Thread: Decoding of two-phase xacts missing from CREATE_REPLICATION_SLOT command

Decoding of two-phase xacts missing from CREATE_REPLICATION_SLOT command

From
Jeff Davis
Date:
Commit 19890a064 changed pg_create_logical_replication_slot() to allow
decoding of two-phase transactions, but did not extend the
CREATE_REPLICATION_SLOT command to support it. Strangely, it does
extend the CreateReplicationSlotCmd struct to add a "two_phase" field,
but doesn't set it anywhere.

There were patches[1] from around the time of the commit to support
CREATE_REPLICATION_SLOT as well.

Is there a reason to support two-phase decoding, but not with the
replication protocol? If so, why change the CreateReplicationSlotCmd
structure as though we will support it?

Regards,
    Jeff Davis

[1] 
https://www.postgresql.org/message-id/CAFPTHDZ2rigOf0oM0OBhv1yRmyMO5-SQfT9FCLYj-Jp9ShXB3A@mail.gmail.com





On Thu, Jun 3, 2021 at 4:48 AM Jeff Davis <pgsql@j-davis.com> wrote:
>
> Commit 19890a064 changed pg_create_logical_replication_slot() to allow
> decoding of two-phase transactions, but did not extend the
> CREATE_REPLICATION_SLOT command to support it. Strangely, it does
> extend the CreateReplicationSlotCmd struct to add a "two_phase" field,
> but doesn't set it anywhere.
>
> There were patches[1] from around the time of the commit to support
> CREATE_REPLICATION_SLOT as well.
>
> Is there a reason to support two-phase decoding, but not with the
> replication protocol? If so, why change the CreateReplicationSlotCmd
> structure as though we will support it?
>

The idea is to support two_phase via protocol with a subscriber-side
work where we can test it as well. The code to support it via
replication protocol is present in the first patch of subscriber-side
work [1] which uses that code as well. Basically, we don't have a good
way to test it without subscriber-side work so decided to postpone it
till the corresponding work is done. I think we can remove the change
in CreateReplicationSlotCmd, that is a leftover. If we have to support
it via protocol, then at the minimum, we need to enhance
pg_recvlogical so that the same can be tested.

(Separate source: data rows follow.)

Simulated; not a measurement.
{"formula": "Sm2O2(CN2)", "space_group": "P-3m1", "property": "Seebeck coefficient against doping and temperature", "of": {"carriers": "electrons"}, "method": {"name": "Boltzmann equation at a constant relaxation time, on r²SCAN's bands with spin–orbit coupling", "program": "VASP 6.6.1 and BoltzTraP2 26.3.1", "known_error": "In our only tests with gaps over 1 eV in r²SCAN, on three oxides and TiCoSb, whose gaps reach 2.2 eV, it fell short of all 14 measured coefficients, typically by a third."}, "notes": ["The bands are VASP's, with its own PAW files, since our DFT code can't give spin–orbit coupling with the PAW files that we made to hold 4f in the core. So their gap without the coupling can differ from the ground state's.", "BoltzTraP2 interpolated the bands from 151 k-points that symmetry leaves distinct, and misses further points near the edges by about 1 meV.", "Each mass is that of one parabolic band with as many electrons and the same conductivity or Seebeck coefficient.", "The values without an axis are for grains of all orientations side by side.", "While one sign of carrier conducts, the coefficient depends on how the relaxation time changes with energy, and not on its length. The second set of values has scattering in proportion to the density of states, which in doped crystals missed measurements by more, nearly always falling short, and sometimes had the wrong sign.", "The highest power factor is sought among the dopings of 10¹⁷ to 10²¹ per cm³ that give the coefficient the carriers' own sign, and leave the Fermi level within 0.5 eV of the gap.", "Doping only moves the Fermi level in the static crystal's bands, which is crude at 10²¹ per cm³. Phonon drag and polarons are left out, and whether the crystal can be so doped or so heated isn't calculated.", "The remaining notes are on the crystal's structure and ground state.", "Sm is calculated as trivalent, with its 4f electrons held in the core, so their moment and levels are left out. Its PAW file is pslibrary's, regenerated with an added f projector that was set by agreement with VASP.", "Sm's empty 4f level may really lie below the conduction band, and narrow the gap.", "The gap in r²SCAN is usually too narrow, unless a real 4f level lies inside it."], "structure": {"cell": {"a": 3.828, "c": 8.269}, "sites": [["Sm", "2d", "1/3", "2/3", 0.3207], ["C", "1a", 0, 0, 0], ["O", "2d", "1/3", "2/3", 0.6031], ["N", "2c", 0, 0, 0.1485]], "relaxed_in": "r²SCAN", "starting_structure": "a calculated one from the Materials Project"}, "values": {"net_doping_per_cm3": [1e+18, 1e+19, 1e+20, 1e+21], "seebeck_coefficient_microvolt_per_K": {"300 K": [-536, -344, -191, -73], "600 K": [-679, -482, -291, -122], "900 K": [-735, -537, -341, -155]}, "seebeck_coefficient_with_scattering_by_density_of_states_microvolt_per_K": {"300 K": [-417, -224, -67, -49], "600 K": [-556, -360, -180, -79], "900 K": [-640, -443, -253, -104]}, "seebeck_coefficient_by_axis_microvolt_per_K": {"a": {"300 K": [-544, -352, -199, -77], "600 K": [-687, -490, -298, -126], "900 K": [-740, -542, -346, -157]}, "c": {"300 K": [-496, -302, -142, -23], "600 K": [-612, -415, -225, -68], "900 K": [-679, -481, -287, -123]}}, "conductivity_over_relaxation_time_1e18_per_ohm_m_s": {"300 K": [0.031, 0.3, 2.8, 23], "600 K": [0.025, 0.25, 2.4, 21], "900 K": [0.022, 0.22, 2.1, 19]}, "conductivity_over_relaxation_time_by_axis_1e18_per_ohm_m_s": {"a": {"300 K": [0.038, 0.38, 3.6, 32], "600 K": [0.034, 0.33, 3.3, 30], "900 K": [0.03, 0.3, 3.0, 27]}, "c": {"300 K": [0.016, 0.15, 1.2, 4.5], "600 K": [0.0083, 0.081, 0.73, 3.8], "900 K": [0.0053, 0.053, 0.5, 3.3]}}, "fermi_level_above_the_conduction_band_bottom_eV": {"300 K": [-0.08, -0.02, 0.05, 0.18], "600 K": [-0.25, -0.13, -0.01, 0.16], "900 K": [-0.45, -0.27, -0.09, 0.13]}, "conductivity_mass_in_electron_masses": {"300 K": [0.91, 0.92, 1.0, 1.2], "600 K": [1.1, 1.1, 1.2, 1.3], "900 K": [1.3, 1.3, 1.3, 1.5]}, "seebeck_mass_in_electron_masses": {"300 K": [1.4, 1.4, 1.9, 2.5], "600 K": [2.1, 2.1, 2.2, 2.3], "900 K": [2.2, 2.2, 2.2, 2.1]}, "highest_power_factor_over_relaxation_time_1e10_W_per_m_K2_s": {"300 K": 15, "600 K": 33, "900 K": 47}, "doping_at_that_power_factor_per_cm3": {"300 K": 4e+20, "600 K": 6e+20, "900 K": 8e+20}, "seebeck_coefficient_at_that_power_factor_microvolt_per_K": {"300 K": -114, "600 K": -154, "900 K": -170}, "gap_of_these_bands_eV": 4.19}, "ground_state": {"method": "r²SCAN", "program": "our DFT code", "energy_above_hull_meV_per_atom": 0, "magnetic_order_without_4f_moments": "none"}, "notes_on_the_results": {"notes": ["The bands have a gap of 4.19 eV, against a gap of 4.22 eV without spin–orbit coupling. The 4f electrons of Sm are held in the core. That leaves out their moments, which would scatter the carriers, and their levels, which may lie in the gap and trap them.", "Within 0.3 eV of their bottom, the conduction bands have minima at Γ (one valley) and at K (2 valleys, 0.07 eV higher). Valleys with a barrier of under 15 meV between them count as one."]}, "run_times": {"this_property": ["VASP, r²SCAN single point, 2 runs (7 atoms): 23 s (75 k-points, light settings) and 48 s (243 k-points) on 4 vCPUs (Intel Xeon).", "VASP, r²SCAN single point with band energies (7 atoms, 108 k-points, bands at 103 k-points): 2.1 min on 4 vCPUs (Intel Xeon).", "VASP, r²SCAN+SOC single point with band energies, 2 runs (7 atoms, 108 k-points): 3.3 min (bands at 54 k-points) and 6.7 min (bands at 129 k-points) on 16 vCPUs (Intel Xeon).", "BoltzTraP2, band interpolation and Boltzmann transport (7 atoms, 5 bands, 151 irreducible k-points): 5 s on 4 vCPUs (AMD EPYC).", "BoltzTraP2, band interpolation and search for valleys (7 atoms, 5 bands, 151 irreducible k-points): 2 s on 4 vCPUs (AMD EPYC).", "Together these used 2.9 vCPU-hours."]}}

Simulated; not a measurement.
{"formula": "Y3RhGe3", "space_group": "C2/m", "property": "relaxed structure and formation energy", "method": {"name": "r²SCAN", "program": "dft", "known_error": "On alloys and other crystals with few anions or none in our tests, it missed measured formation enthalpies by 0.05 eV per atom and volumes by 1.5% on average. Its competing phases and elements may have used any of our builds. Put on one zero, their energies agreed within 0.13 meV per atom in nine of ten, but about one magnetic run in fifty ended in another state."}, "notes": ["A learned potential took the relaxation's first steps, and DFT finished it. No distortion of lower symmetry was looked for, except any that an order of spins or orbitals brings, so the crystal may be unstable against one.", "The hull is built from a list of measured and predicted phases of these elements, in the same method. Most of those were relaxed by a learned potential and then loosely by DFT, which in a few left the potential's cell as it was.", "In our tests the cohesive energies of 22 transition metals missed by 0.4 eV per atom on average, and a compound carries its elements' errors in proportion.", "The states at the Fermi level are averaged over about 0.1 eV.", "A label such as Y1 counts that element's sites, in the structure's order.", "The formation energy is relative to hcp Y (ferromagnetic in r²SCAN, unlike the real metal; the moments lower that metal by about 40 meV per Y atom), fcc Rh and diamond Ge.", "Our list of phases has no other structure of this formula, so none was compared."], "values": {"formation_energy_eV_per_atom": -1.012, "energy_above_hull_meV_per_atom": 2, "cohesive_energy_eV_per_atom": 5.22, "band_gap_eV": 0.0, "states_at_fermi_level_per_eV_per_atom": 0.45, "unenhanced_sommerfeld_coefficient_mJ_per_K2_per_mol_of_atoms": 1.06, "density_g_per_cm3": 6.57, "volume_Å3_per_atom": 21.21, "magnetic_order": "none", "dimensions_of_bonding": 3, "is_polar": false, "nearest_neighbours_Å": {"Rh–Ge": 2.47, "Ge–Ge": 2.7, "Y–Ge": 2.9}, "neighbours": {"Y1": "7 Ge at 2.93 to 3.43 Å, 4 Rh (1 at 3.05, 2 at 3.06 and 1 at 3.24 Å) and 4 Y (1 at 3.57, 1 at 3.59 and 2 at 3.74 Å)", "Y2": "7 Ge at 2.94 to 3.23 Å and 2 Y at 3.51 and 3.54 Å", "Y3": "6 Ge at 2.90 to 3.18 Å, 2 Rh at 3.31 Å and 6 Y at 3.51 to 3.78 Å", "Rh": "4 Ge (2 at 2.47, 1 at 2.53 and 1 at 2.65 Å), 6 Y at 3.05 to 3.31 Å and 2 Rh at 3.17 Å", "Ge1": "3 Rh (2 at 2.47 and 1 at 2.53 Å), 1 Ge at 2.70 Å and 5 Y (1 at 2.90, 2 at 3.07 and 2 at 3.11 Å) [1 more Y at 3.43 Å]", "Ge2": "2 Ge at 2.70 and 2.81 Å and 7 Y at 2.94 to 3.23 Å", "Ge3": "1 Rh at 2.65 Å, 1 Ge at 2.70 Å and 7 Y at 2.93 to 3.18 Å"}, "lowest_mixture_of_other_formulas": [{"formula": "Y2RhGe2", "space_group": "C2/m", "share_of_atoms": 0.714, "formation_energy_eV_per_atom": -1.028, "structure_is_by_analogy": true}, {"formula": "YGe", "space_group": "Cmcm", "share_of_atoms": 0.286, "formation_energy_eV_per_atom": -0.977, "structure_is_from": "the Materials Project"}], "energy_above_that_mixture_meV_per_atom": 2}, "structure": {"cell": {"a": 10.745, "b": 4.258, "c": 13.832, "beta": 110.21}, "sites": [["Y", "4i", 0.0277, 0, 0.3801], ["Y", "4i", 0.0989, 0, 0.9208], ["Y", "4i", 0.2401, 0, 0.2291], ["Rh", "4i", 0.2563, 0, 0.5862], ["Ge", "4i", 0.3673, 0, 0.4516], ["Ge", "4i", 0.3739, 0, 0.9232], ["Ge", "4i", 0.4606, 0, 0.7618]], "relaxed_in": "r²SCAN", "before_relaxation": {"source": "a calculated one from the Alexandria database", "space_group": "C2/m", "cell": {"a": 10.765, "b": 4.286, "c": 13.861, "beta": 110.17}, "sites": [["Y", "4i", 0.0259, 0, 0.3794], ["Y", "4i", 0.1001, 0, 0.9207], ["Y", "4i", 0.2397, 0, 0.229], ["Rh", "4i", 0.2569, 0, 0.5898], ["Ge", "4i", 0.3672, 0, 0.4524], ["Ge", "4i", 0.3763, 0, 0.9246], ["Ge", "4i", 0.4625, 0, 0.7626]]}}, "notes_on_the_results": {"notes": ["The relaxed crystal is itself among the listed phases, one built by analogy.", "No lower state came from starting with parallel or opposed spins."]}, "run_times": {"relaxation_and_ground_state": ["The learned potential PET-MAD, first guess at the structure, which DFT may not use (14 atoms): 13 s on 4 vCPUs (AMD EPYC).", "r²SCAN single point, 3 runs (14 atoms): from 17 s (120 k-points, light settings) to 31 s (36 k-points, spin-polarised) on 4 vCPUs (AMD EPYC), summing to 66 s.", "r²SCAN single point, 9 runs: from 13 s (14 atoms, 120 k-points, spin-polarised, light settings) to 50 s (28 atoms, 64 k-points, spin-polarised, light settings) on 16 vCPUs (AMD EPYC), summing to 4.2 min.", "r²SCAN relaxation (14 atoms, 144 k-points, 7 steps): 26 s on 16 vCPUs (AMD EPYC).", "r²SCAN single point with band energies (14 atoms, 144 k-points, bands at 236 k-points): 30 s on 16 vCPUs (AMD EPYC).", "Together these used 87 vCPU-minutes."]}}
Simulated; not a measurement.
{"formula": "Ba5Ti2N6", "space_group": "P-1", "property": "surface energy and band edges", "of": {"face": "(0 0 1)", "termination": "Ba, with Ba at 0.69 Å and BaN at 0.87 Å beneath it as cut"}, "method": {"name": "r²SCAN on a slab, with HSE06 for the band edges that are marked so", "program": "dft", "known_error": "In our tests on ten faces, ionisation energies were on average 0.4 eV off in HSE06 and 0.8 in r²SCAN, and up to 1.1 and 1.7 too low (MgO), and seven faces' affinities 0.3 and 0.4 eV off on average, and up to 0.9 and 1.2; the surface energy is untested."}, "notes": ["The band edges are the crystal's own, and leave out the face's states in the gap.", "The cut breaks 17.1 Ba–N (2.75 to 3.38 Å) bonds per nm², for the two new faces together.", "The slab is bare and stoichiometric. A learned potential (PET-OMat) chose its cut and starting positions, from which r²SCAN relaxed it, with its middle held. A reconstruction may have been missed.", "The remaining notes are on the crystal's structure and ground state.", "The gap in r²SCAN is typically 20 to 30% too narrow, by our tests."], "caution": "Some of these results are doubtful; see the notes after them.", "structure": {"cell": {"a": 6.546, "b": 9.455, "c": 9.835, "alpha": 106.36, "beta": 101.71, "gamma": 108.93}, "sites": [["Ba", "2i", 0.0369, 0.224, 0.047], ["Ba", "2i", 0.1588, 0.3626, 0.446], ["Ba", "2i", 0.1934, 0.4834, 0.8593], ["Ba", "2i", 0.2071, 0.9464, 0.3973], ["Ba", "2i", 0.4248, 0.0906, 0.8753], ["Ti", "2i", 0.4452, 0.6529, 0.3081], ["Ti", "2i", 0.469, 0.7426, 0.7081], ["N", "2i", 0.2331, 0.7453, 0.795], ["N", "2i", 0.2432, 0.6623, 0.1491], ["N", "2i", 0.2548, 0.1986, 0.6659], ["N", "2i", 0.2632, 0.0665, 0.1767], ["N", "2i", 0.3746, 0.7175, 0.4964], ["N", "2i", 0.4557, 0.4369, 0.2734]], "relaxed_in": "r²SCAN", "starting_structure": "a calculated one from the Materials Project", "slab": {"atoms": 78, "thickness_A": 26.8, "surface_cell": {"a": 6.55, "b": 9.45, "gamma": 108.9}}}, "values": {"surface_energy_J_per_m2": 0.49, "ionisation_energy_eV": 1.28, "electron_affinity_eV": -0.54, "ionisation_energy_hse06_eV": 1.52, "electron_affinity_hse06_eV": -0.89, "gap_at_face_eV": 0.43, "empty_surface_states_below_conduction_bottom_eV": 1.39, "tensile_surface_stress_averaged_over_directions_N_per_m": 1.8, "outer_atoms_move_out_from_slab_middle_A": {"Ba": -0.18}}, "ground_state": {"method": "r²SCAN", "program": "dft", "energy_above_hull_meV_per_atom": 0, "magnetic_order": "none"}, "notes_on_the_results": {"notes": ["The ionisation energy lies outside the usual range, so it may be wrong.", "The lowest of the face's empty states lies only 0.85 eV under the vacuum level, and so may reach well outside the face."]}, "run_times": {"this_property": ["The learned potential PET-OMat, first guess at the structure, which DFT may not use (26 atoms): 9 s on 4 vCPUs (AMD EPYC).", "The learned potential PET-OMat, screening and relaxations of candidate slabs, 5 runs: from 10 s (at most 128 atoms) to 7.9 min (at most 128 atoms, 15 faces) on 16 vCPUs, summing to 19 min.", "r²SCAN relaxation in a fixed cell, 5 runs (cell with vacuum): from 30 s (52 atoms, 6 k-points, 7 steps) to 3.3 min (130 atoms, 2 k-points, 12 steps) on 16 vCPUs (AMD EPYC), summing to 7.3 min.", "r²SCAN single point, 10 runs: from 16 s (26 atoms, 60 k-points) to 90 s (130 atoms, 6 k-points, cell with vacuum) on 16 vCPUs (AMD EPYC), summing to 6.2 min.", "r²SCAN single point with band energies, 3 runs: from 9 s (26 atoms, 24 k-points, bands at 1 k-point) to 2.2 min (78 atoms, 15 k-points, bands at 17 k-points, cell with vacuum) on 16 vCPUs (AMD EPYC), summing to 3.5 min.", "r²SCAN single point with band energies (26 atoms, 18 k-points, bands at 1 k-point): 19 s on 4 vCPUs (AMD EPYC).", "HSE06 single point with band energies (26 atoms, 24 k-points, bands at 2 k-points): 29 s on 32 vCPUs (AMD EPYC).", "HSE06 single point, 2 runs (52 atoms, cell with vacuum): 96 min (6 k-points) and 2.1 h (4 k-points) on 16 vCPUs (AMD EPYC).", "Together these used 68 vCPU-hours.", "These runs were for 3 cuts of its faces together."]}}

[1] - https://www.postgresql.org/message-id/CAHut%2BPt7wnctZpfhaLyuPA0mXDAtuw7DsMUfw3TePJLxqTArjA%40mail.gmail.com

-- 
With Regards,
Amit Kapila.



On Thu, 2021-06-03 at 09:29 +0530, Amit Kapila wrote:
> The idea is to support two_phase via protocol with a subscriber-side
> work where we can test it as well. The code to support it via
> replication protocol is present in the first patch of subscriber-side
> work [1] which uses that code as well. Basically, we don't have a
> good
> way to test it without subscriber-side work so decided to postpone it
> till the corresponding work is done.

Thank you for clarifying.

Right now, it feels a bit incomplete. If it's not much work, I
recommend breaking out the CREATE_REPLICATION_SLOT changes and updating
pg_recvlogical, so that it can go in v14 (and
pg_create_logical_replication_slot() will match
CREATE_REPLICATION_SLOT). But if that's complicated or controversial,
then I'm fine waiting for the other work to complete.

Regards,
    Jeff Davis





On Thu, Jun 3, 2021 at 10:08 PM Jeff Davis <pgsql@j-davis.com> wrote:
>
> On Thu, 2021-06-03 at 09:29 +0530, Amit Kapila wrote:
> > The idea is to support two_phase via protocol with a subscriber-side
> > work where we can test it as well. The code to support it via
> > replication protocol is present in the first patch of subscriber-side
> > work [1] which uses that code as well. Basically, we don't have a
> > good
> > way to test it without subscriber-side work so decided to postpone it
> > till the corresponding work is done.
>
> Thank you for clarifying.
>
> Right now, it feels a bit incomplete. If it's not much work, I
> recommend breaking out the CREATE_REPLICATION_SLOT changes and updating
> pg_recvlogical, so that it can go in v14 (and
> pg_create_logical_replication_slot() will match
> CREATE_REPLICATION_SLOT). But if that's complicated or controversial,
> then I'm fine waiting for the other work to complete.
>

I think we can try but not sure if we can get it by then. So, here is
my suggestion:
a. remove the change in CreateReplicationSlotCmd
b. prepare the patches for protocol change and pg_recvlogical. This
will anyway include the change we removed as part of (a).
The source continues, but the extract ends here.